Vector graphics are essential in design, providing artists with a versatile medium for creating resolution-independent and highly editable visual content. Recent advancements in vision-language and diffusion models have fueled interest in text-to-vector graphics generation. However, existing approaches often suffer from over-parameterized outputs or treat the layered structure --- a core feature of vector graphics --- as a secondary goal, diminishing their practical use. Recognizing the importance of layered SVG representations, we propose NeuralSVG, an implicit neural representation for generating vector graphics from text prompts. Inspired by Neural Radiance Fields (NeRFs), NeuralSVG encodes the entire scene into the weights of a small MLP network, optimized using Score Distillation Sampling (SDS). To encourage a layered structure in the generated SVG, we introduce a dropout-based regularization technique that strengthens the standalone meaning of each shape. We additionally demonstrate that utilizing a neural representation provides an added benefit of inference-time control, enabling users to dynamically adapt the generated SVG based on user-provided inputs, all with a single learned representation. Through extensive qualitative and quantitative evaluations, we demonstrate that NeuralSVG outperforms existing methods in generating structured and flexible SVG.
We show results generated by our method when keeping a varying number of learned shapes in the final rendering. Even with a small number of shapes, our approach effectively captures the coarse structure of the scene.
Given a learned representation, we render the result using different background colors specified by the user, resulting in varying color palettes in the resulting SVGs.

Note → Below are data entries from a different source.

DFT results

We ran r²SCAN on Y$_6$Ni$_2$Rh [Immm, orthorhombic] and found that its net spin moment is 0.0 μ_B/atom.
We ran r²SCAN on the (110) facet of garnet-type La$_3$Sc$_2$Ga$_3$O$_{12}$ and found that its E$_{surf}$ is 1.5 J/m2.
We ran r2SCAN+rVV10 on the (210) surface of Cu2In2Te3S [C2] and found that its E$_{surf}$ is 0.5 J/m2.
We ran r²SCAN on LiAlSb$_4$O$_8$ [P$\bar{4}$b2, tetragonal] and found that its shear modulus of elasticity is 21 GPa and its Young modulus is 56 GPa.
We ran r²SCAN on LuY$_2$Ga$_3$O$_9$ [P6$_3$cm, hexagonal] and found that its shear modulus of elasticity is 83 GPa and its Young modulus is 215 GPa.
We ran r²SCAN on Rh$_4$AgIn$_5$ [P3m1, trigonal] and found that its net spin moment is 0.0 μ_B/atom.
We ran r²SCAN on GaSbO$_4$ [Cmmm, orthorhombic] (temperature: 300) and found that its lattice contribution to the c-axis thermal conductivity at 300 K from Boltzmann transport theory at the r2SCAN level is 44.50 W/(m·K).
When Cu$_3$TaSe$_2$S$_2$ [Cmm2, orthorhombic] (temperature: 600, bands: hse06, carriers: holes, doping: 19) is calculated with strained cells' levels (r2SCAN, without spin-orbit coupling), the DP constant for holes is 0.7 eV.
We ran phonons alone in r2SCAN, at 300 K on MgHfAgB$_3$ [P$\bar{3}$m1, trigonal] and found that its r2SCAN electron mean free path at 300 K is 24.2 nm.
We ran r2SCAN+U on Ta$_3$V$_5$O$_{20}$ [P4, tetragonal] and found that its calculated smallest direct band-gap energy E$_g$,dir is 1.81 eV.
We ran Boltzmann equation in PET-MAD, on a structure that the potential relaxed and DFT didn't on Y3O4I [Cmcm] (temperature: 300) and found that its direction-averaged lattice thermal conductivity at 300 K from the phonon BTE with a machine-learning interatomic potential is 6.46 W/(m·K), its largest principal value of the lattice thermal conductivity tensor at 300 K (machine learning interatomic potential, phonon BTE) is 8.57 W/(m·K), its lowest directional lattice thermal conductivity at 300 K from the Boltzmann transport equation with a machine-learning interatomic potential is 4.50 W/(m·K), its ratio of maximum to minimum directional lattice thermal conductivity at 300 K from the Boltzmann transport equation with a machine learning interatomic potential is 1.90, its orientation-averaged phonon thermal conductivity at 300 K excluding phonon-isotope scattering (BTE with MLIP force constants) is 6.47 W/(m·K) and its average phonon linewidth-to-frequency ratio at 300 K from the Boltzmann transport equation with a machine-learned interatomic potential is 1.46 %.
When KHI2 [P21/c] (gap: HSE06, wavelength: 589, thickness: 500) is calculated with r²SCAN, the calculated Kane energy at the minimum direct band gap is 4.03 eV.
When SrTa2O6 [Amm2] is calculated with G0W0 from r2SCAN, with spin-orbit coupling where it matters, averaged at 300 K, over all directions, the ⟨m$_e$*⟩ (G₀W₀) is 0.78 m_e.
We ran r2SCAN+rVV10 on the (30-31) surface of SrHfSe3 [P63/mmc] (remark: perhaps lowered by a distortion) and found that its E$_{surf}$ is 0.3 J/m2.
We ran Boltzmann equation in the hybrid HSE06 on InWO$_4$ [Cmmm, orthorhombic] (remark: without scattering by spins) and found that its HSE06 Boltzmann-transport lattice thermal conductivity anisotropy (highest/lowest direction) at 300 K is 2.44, its HSE06-BTE phonon thermal conductivity at 300 K, minimised over all directions is 14.77 W/(m·K) and its directionally averaged HSE06 κ$_L$ at 300 K is 23.6 W/(m·K).
When Ti$_3$W [P2$_1$/m, monoclinic] is calculated with r²SCAN, the calculated band gap E$_g$ is 0.0 eV.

The upper row shows colors observed during training while the bottom row shows unobserved (generalized) colors.
We present results from optimizing NeuralSVG with aspect ratios of 1:1 and 4:1. In each pair, the left image displays the generated SVG with a 1:1 aspect ratio (square format), while the right image shows the model's output with a 4:1 aspect ratio.
NeuralSVG generates sketches with varying numbers of strokes using a single network, without any modifications to the framework.